More drilling, tougher rules, continuing backlash
Interior Secretary Ken Salazar unveiled new, tougher regulations on offshore drilling, while at the same time acknowledging that drilling in the gulf will have to continue, Mother Jones explains.

“The fact is, we still need oil and gas from the Gulf of Mexico,” said Salazar in a speech outlining the administration’s overall energy policy. However, he said, the Deepwater Horizon explosion and spill “laid bare fundamental shortcomings in the oil and gas industry’s safety practices” in the Gulf.

Salazar defended the moratorium in his remarks: “The same people who fought regulation and oversight in the oil and gas industry have protested the suspension from the start. They want us to ignore the new reality and to go back to business as usual as if nothing had happened,” he said. “That’s not an option, and we won’t proceed on that front.”

The new rules, Salazar said, are intended to minimize the risk of “human and organizational error,” Politico reports, and he wants the industry to expect “a dynamic regulatory environment.”

Salazar notably did not specify when he planned to lift the moratorium on deepwater drilling, which has been a political liability for the Obama Administration, The New York Times reports.

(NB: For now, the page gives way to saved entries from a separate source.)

Relaxed structures: BaTi2AlO6

One point defect at a time was put into BaTi2AlO6: Ti vacancy (5-fold site); H interstitial. The perfect cell has 30 atoms. Its lattice was held, and the atoms relaxed.

A neutral Ti vacancy (5-fold site) in BaTi2AlO6 (Cm), 30-atom cell, spin-polarized, relaxed in r2SCAN:
29
Lattice="0 -5.6196 0 -6.1049 0 -4.3105 1.5778 2.8098 -8.6276" pbc="T T T"
Ti -4.457 0 -12.746
Al -1.487 0 -10.782
O -2.349 -1.558 -9.988
O -2.349 1.558 -9.988
Ba -4.501 0 -9.708
O -5.196 -2.81 -8.905
O -0.768 0 -8.944
Ti -2.873 -2.81 -8.673
O -1.35 -2.81 -7.747
O 1.015 -1.469 -7.492
O -3.295 -1.185 -7.481
O -3.295 1.185 -7.481
O 1.015 1.469 -7.492
Ti -1.693 0 -7.264
Al 0.059 -2.81 -6.542
Al -4.529 0 -6.514
O -5.54 -4.005 -5.89
O -5.54 -1.615 -5.89
O -0.965 -1.223 -5.843
O -0.965 1.223 -5.843
Ba -3.031 -2.81 -5.402
O -3.251 0 -5.114
Ti -1.526 0 -4.324
O 0.168 0 -3.464
O -4.427 -2.81 -3.371
O -1.784 -3.979 -3.111
O -1.784 -1.641 -3.111
Ti -0.114 -2.81 -2.993
Ba -1.423 0 -1.077

A neutral Ti vacancy (5-fold site) in BaTi2AlO6 (Cm), 30-atom cell, spin-polarized, relaxed in PBEsol:
29
Lattice="0 -5.6262 0 -6.0404 0 -4.2926 1.5679 2.8131 -8.6013" pbc="T T T"
Ti -4.455 0 -12.734
Al -1.478 0 -10.698
O -2.331 -1.5 -9.918
O -2.331 1.5 -9.918
Ba -4.456 0 -9.67
O -5.127 -2.813 -8.891
O -0.569 0 -8.931
Ti -2.841 -2.813 -8.737
O -1.335 -2.813 -7.729
O 1.02 -1.487 -7.457
O 1.02 1.487 -7.457
O -3.246 -1.174 -7.424
O -3.246 1.174 -7.424
Ti -1.657 0 -7.296
Al 0.057 -2.813 -6.508
Al -4.469 0 -6.481
O -5.495 -3.999 -5.862
O -5.495 -1.627 -5.862
O -0.96 -1.209 -5.835
O -0.96 1.209 -5.835
Ba -3.003 -2.813 -5.4
O -3.254 0 -5.032
Ti -1.536 0 -4.32
O -4.405 -2.813 -3.359
O 0.168 0 -3.435
O -1.758 -3.981 -3.117
O -1.758 -1.645 -3.117
Ti -0.121 -2.813 -2.991
Ba -1.416 0 -1.085

A neutral H interstitial in BaTi2AlO6 (Cm), 30-atom cell, spin-polarized, relaxed in r2SCAN:
31
Lattice="0 -5.6196 0 -6.1049 0 -4.3105 1.5778 2.8098 -8.6276" pbc="T T T"
Ti -4.436 0 -12.864
Ti -3.039 -2.81 -11.699
Al -1.485 0 -10.719
O -2.464 -1.57 -10.107
O -2.464 1.57 -10.107
Ba -4.567 0 -9.696
O -5.15 -2.81 -9.003
O -0.581 0 -8.918
Ti -2.921 -2.81 -8.61
O -1.34 -2.81 -7.753
O -3.333 -1.192 -7.454
O -3.333 1.192 -7.454
O 1.282 -1.612 -7.442
O 1.282 1.612 -7.442
Ti -1.649 0 -7.299
Al 0.033 -2.81 -6.462
Al -4.581 0 -6.504
O -5.561 -4.002 -5.836
O -5.561 -1.618 -5.836
O -0.977 -1.217 -5.849
O -0.977 1.217 -5.849
Ba -2.997 -2.81 -5.418
O -3.641 0 -4.885
Ti -1.587 0 -4.138
O -4.393 -2.81 -3.424
O 0.135 0 -3.42
O -1.736 -3.933 -3.089
O -1.736 -1.687 -3.089
Ti -0.088 -2.81 -3.038
H -2.872 0 -2.967
Ba -1.454 0 -1.049

A neutral H interstitial in BaTi2AlO6 (Cm), 30-atom cell, spin-polarized, relaxed in PBEsol:
31
Lattice="0 -5.6262 0 -6.0404 0 -4.2926 1.5679 2.8131 -8.6013" pbc="T T T"
Ti -4.401 0 -12.834
Ti -3.014 -2.813 -11.63
Al -1.451 0 -10.698
O -2.442 -1.586 -10.089
O -2.442 1.586 -10.089
Ba -4.507 0 -9.673
O -5.077 -2.813 -8.964
O -0.561 0 -8.895
Ti -2.909 -2.813 -8.573
O -1.314 -2.813 -7.725
O 1.298 -1.627 -7.413
O -3.278 -1.183 -7.417
O -3.278 1.183 -7.417
O 1.298 1.627 -7.413
Ti -1.626 0 -7.272
Al -4.532 0 -6.479
Al 0.047 -2.813 -6.442
O -5.508 -3.999 -5.828
O -5.508 -1.627 -5.828
O -0.963 -1.212 -5.825
O -0.963 1.212 -5.825
Ba -2.967 -2.813 -5.404
O -3.637 0 -4.828
Ti -1.574 0 -4.142
O -4.343 -2.813 -3.413
O 0.14 0 -3.423
O -1.715 -3.94 -3.082
O -1.715 -1.686 -3.082
Ti -0.087 -2.813 -3.028
H -2.844 0 -2.927
Ba -1.445 0 -1.053
Relaxed structures: BaSrMgPd

One point defect at a time was put into BaSrMgPd: Pd-on-Sr antisite; H interstitial. The perfect cell has 28 atoms. Its lattice was held, and the atoms relaxed.

A neutral Pd-on-Sr antisite in BaSrMgPd (R3m), 28-atom cell, relaxed in r2SCAN:
{"group": "R3", "cell": {"a": 12.225, "c": 25.119}, "sites": [["Ba", "3a", 0, 0, 0.2828], ["Ba", "9b", 0.0567, 0.8103, 0.9499], ["Ba", "9b", 0.1519, 0.4248, 0.2805], ["Mg", "3a", 0, 0, 0.5219], ["Mg", "9b", 0.0442, 0.8213, 0.1829], ["Mg", "9b", 0.148, 0.4246, 0.5278], ["Pd", "3a", 0, 0, 0.1575], ["Pd", "3a", 0, 0, 0.8622], ["Pd", "9b", 0.036, 0.7987, 0.5209], ["Pd", "9b", 0.1347, 0.4195, 0.8626], ["Sr", "9b", 0.0536, 0.818, 0.7753], ["Sr", "9b", 0.1369, 0.4309, 0.1069]]}

A neutral Pd-on-Sr antisite in BaSrMgPd (R3m), 28-atom cell, relaxed in PBEsol:
{"group": "R3", "cell": {"a": 12.103, "c": 24.292}, "sites": [["Ba", "3a", 0, 0, 0.8601], ["Ba", "9b", 0.0609, 0.2424, 0.5286], ["Ba", "9b", 0.1433, 0.7232, 0.8585], ["Mg", "3a", 0, 0, 0.6204], ["Mg", "9b", 0.0569, 0.242, 0.281], ["Mg", "9b", 0.1531, 0.7109, 0.6274], ["Pd", "3a", 0, 0, 0.2809], ["Pd", "3a", 0, 0, 0.987], ["Pd", "9b", 0.0484, 0.2468, 0.9466], ["Pd", "9b", 0.1326, 0.703, 0.2886], ["Sr", "9b", 0.0382, 0.235, 0.7034], ["Sr", "9b", 0.1532, 0.7204, 0.0349]]}

A neutral H interstitial in BaSrMgPd (R3m), 28-atom cell, relaxed in r2SCAN:
{"group": "R3", "cell": {"a": 12.225, "c": 25.119}, "sites": [["Ba", "3a", 0, 0, 0.8672], ["Ba", "9b", 0.0495, 0.8122, 0.5241], ["Ba", "9b", 0.139, 0.4274, 0.8615], ["H", "3a", 0, 0, 0.98], ["Mg", "3a", 0, 0, 0.1079], ["Mg", "9b", 0.0537, 0.8154, 0.7685], ["Mg", "9b", 0.1408, 0.4241, 0.0978], ["Pd", "3a", 0, 0, 0.4308], ["Pd", "9b", 0.045, 0.8079, 0.1045], ["Pd", "9b", 0.1463, 0.4266, 0.4356], ["Sr", "3a", 0, 0, 0.684], ["Sr", "9b", 0.0512, 0.8082, 0.3503], ["Sr", "9b", 0.162, 0.4485, 0.6815]]}

A neutral H interstitial in BaSrMgPd (R3m), 28-atom cell, relaxed in PBEsol:
{"group": "R3", "cell": {"a": 12.103, "c": 24.292}, "sites": [["Ba", "3a", 0, 0, 0.5617], ["Ba", "9b", 0.0447, 0.2381, 0.2338], ["Ba", "9b", 0.1454, 0.7165, 0.5704], ["H", "3a", 0, 0, 0.446], ["Mg", "3a", 0, 0, 0.3227], ["Mg", "9b", 0.0497, 0.2416, 0.997], ["Mg", "9b", 0.1485, 0.72, 0.3266], ["Pd", "3a", 0, 0, 0.9976], ["Pd", "9b", 0.0531, 0.2403, 0.6601], ["Pd", "9b", 0.1408, 0.712, 0.99], ["Sr", "3a", 0, 0, 0.7454], ["Sr", "9b", 0.0464, 0.2204, 0.4143], ["Sr", "9b", 0.1408, 0.7169, 0.7457]]}
Relaxed structures: ZrS3 on In2Se3-tet

In the stack, the two sheets are strained by up to about 3% to share a cell.

The stack (In22S48Se33Zr16), relaxed in r2SCAN+rVV10:
119
Lattice="10.492 0 0 0.3875 14.5361 0 0 0 30.0953" pbc="T T F"
Se 6.721 1.317 6.983
Se 2.942 2.64 6.982
Se 9.655 3.96 6.983
Se 5.874 5.282 6.981
Se 2.095 6.604 6.984
Se 8.806 7.926 6.984
Se 5.027 9.245 6.983
Se 1.247 10.568 6.981
Se 7.957 11.889 6.982
Se 4.181 13.209 6.983
Se 0.399 14.532 6.981
In 4.463 0.886 8.311
In 0.685 2.205 8.311
In 7.396 3.529 8.307
In 3.617 4.849 8.31
In 10.329 6.172 8.31
In 6.548 7.491 8.31
In 2.769 8.814 8.313
In 9.48 10.138 8.309
In 5.7 11.454 8.312
In 1.922 12.777 8.308
In 8.633 14.099 8.306
Se 2.23 0.442 9.995
Se 8.94 1.766 10.001
Se 5.164 3.085 9.998
Se 1.381 4.406 9.998
Se 8.093 5.729 10.002
Se 4.315 7.047 9.999
Se 0.533 8.374 9.997
Se 7.245 9.693 10.004
Se 3.467 11.012 9.997
Se 10.176 12.338 10
Se 6.399 13.658 10.002
In 2.26 0.431 12.504
In 8.963 1.763 12.512
In 5.193 3.077 12.508
In 1.403 4.393 12.507
In 8.119 5.724 12.513
In 4.343 7.04 12.508
In 0.548 8.364 12.506
In 7.273 9.683 12.515
In 3.494 11.006 12.506
In 10.196 12.334 12.509
In 6.425 13.648 12.512
Se 2.069 6.614 13.745
Se 1.224 10.582 13.749
Se 10.483 0.015 13.755
Se 6.698 1.323 13.775
Se 2.926 2.645 13.754
Se 9.629 3.976 13.772
Se 5.853 5.285 13.77
Se 8.783 7.937 13.78
Se 5.001 9.247 13.765
Se 7.935 11.898 13.778
Se 4.155 13.213 13.766
S 0.08 2.903 17.192
S 2.143 2.882 17.22
S 5.326 2.916 17.175
S 7.391 2.881 17.186
S 0.185 6.548 17.171
S 2.248 6.506 17.235
S 7.48 6.503 17.183
S 5.417 6.562 17.197
S 2.336 10.139 17.192
S 7.579 10.135 17.181
S 0.271 10.182 17.201
S 5.515 10.2 17.213
S 2.423 13.783 17.176
S 5.62 13.822 17.191
S 7.684 13.782 17.185
S 10.851 13.804 17.227
Zr 1.064 1.075 18.774
Zr 6.312 1.081 18.763
Zr 1.15 4.712 18.776
Zr 6.404 4.714 18.764
Zr 1.253 8.345 18.773
Zr 6.506 8.347 18.768
Zr 1.361 11.976 18.772
Zr 6.608 11.982 18.768
S 3.689 1.078 19.637
S 8.933 1.079 19.638
S 3.785 4.712 19.639
S 9.028 4.713 19.637
S 3.882 8.347 19.639
S 9.127 8.346 19.637
S 3.98 11.981 19.637
S 9.226 11.979 19.638
S 1.114 2.894 20.635
S 6.362 2.896 20.627
S 1.209 6.529 20.636
S 6.46 6.529 20.629
S 1.309 10.163 20.634
S 6.557 10.164 20.63
S 1.408 13.796 20.634
S 6.653 13.799 20.628
Zr 3.74 2.894 21.505
Zr 8.986 2.895 21.506
Zr 3.837 6.529 21.506
Zr 9.083 6.529 21.506
Zr 3.934 10.163 21.506
Zr 9.179 10.163 21.506
Zr 4.03 13.797 21.506
Zr 9.276 13.797 21.506
S 2.664 1.099 23.08
S 4.727 1.059 23.074
S 7.91 1.099 23.08
S 9.973 1.058 23.074
S 2.761 4.733 23.08
S 4.824 4.692 23.074
S 8.007 4.733 23.08
S 10.07 4.692 23.075
S 4.921 8.326 23.074
S 10.167 8.326 23.075
S 2.858 8.367 23.08
S 8.103 8.367 23.08
S 2.955 12.001 23.08
S 5.018 11.961 23.074
S 8.2 12.001 23.08
S 10.264 11.961 23.074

“We will lift it at our own time and when we’re ready, and not based on political pressure from anyone,” Mr. Salazar said.

The moratorium on deepwater drilling, imposed in late April, is scheduled to end on Nov. 30, but officials have signaled that it will probably be eased before then.

Senator Mary Landrieu, Democrat of Louisiana and a strong ally of the oil industry, is blocking the confirmation of Jack Lew as the new White House budget director until the moratorium is lifted or substantially eased.

As Cuba plans to drill in deep water, will the U.S. be ready?
Cuba is preparing to drill deeper than the Deepwater Horizon in waters just a few dozen miles from the Florida Keyes, The New York Times reports.

Ocean scientists warn that a well blowout similar to the BP disaster could send oil spewing onto Cuban beaches and then the Florida Keys in as little as three days. If the oil reached the Gulf Stream, a powerful ocean current that passes through the region, oil could flow up the coast to Miami and beyond.

The nascent oil industry in Cuba is far less prepared to handle a major spill than even the American industry was at the time of the BP spill. Cuba has neither the submarine robots needed to fix deepwater rig equipment nor the platforms available to begin drilling relief wells on short notice.

The article quotes New Mexico Gov. Bill Richardson saying that those shortcomings could create “potential inroads” against the U.S. embargo with Cuba, as American oil firms look to get involved in potential cleanup and containment operations.

Meanwhile, the Coast Guard is reviewing its contingency plans, The Miami Herald reports.

Baumgartner acknowledged that the United States has no emergency response agreement with Cuba for oil spills. The U.S. signed such an agreement with Mexico in 1980.

“We have longstanding agreements with Mexico about how we would manage incidents and the . . . plan is routinely monitored,” Baumgartner said. “There is not a bilateral U.S.-Cuba agreement on oil spills right now.”

While some oil industry analysts worry that Cuba would be ill prepared for an oil spill, Baumgartner noted that Repsol would be responsible for cleaning up any spill that entered U.S. waters and that the Coast Guard would manage any cleanup in U.S. waters.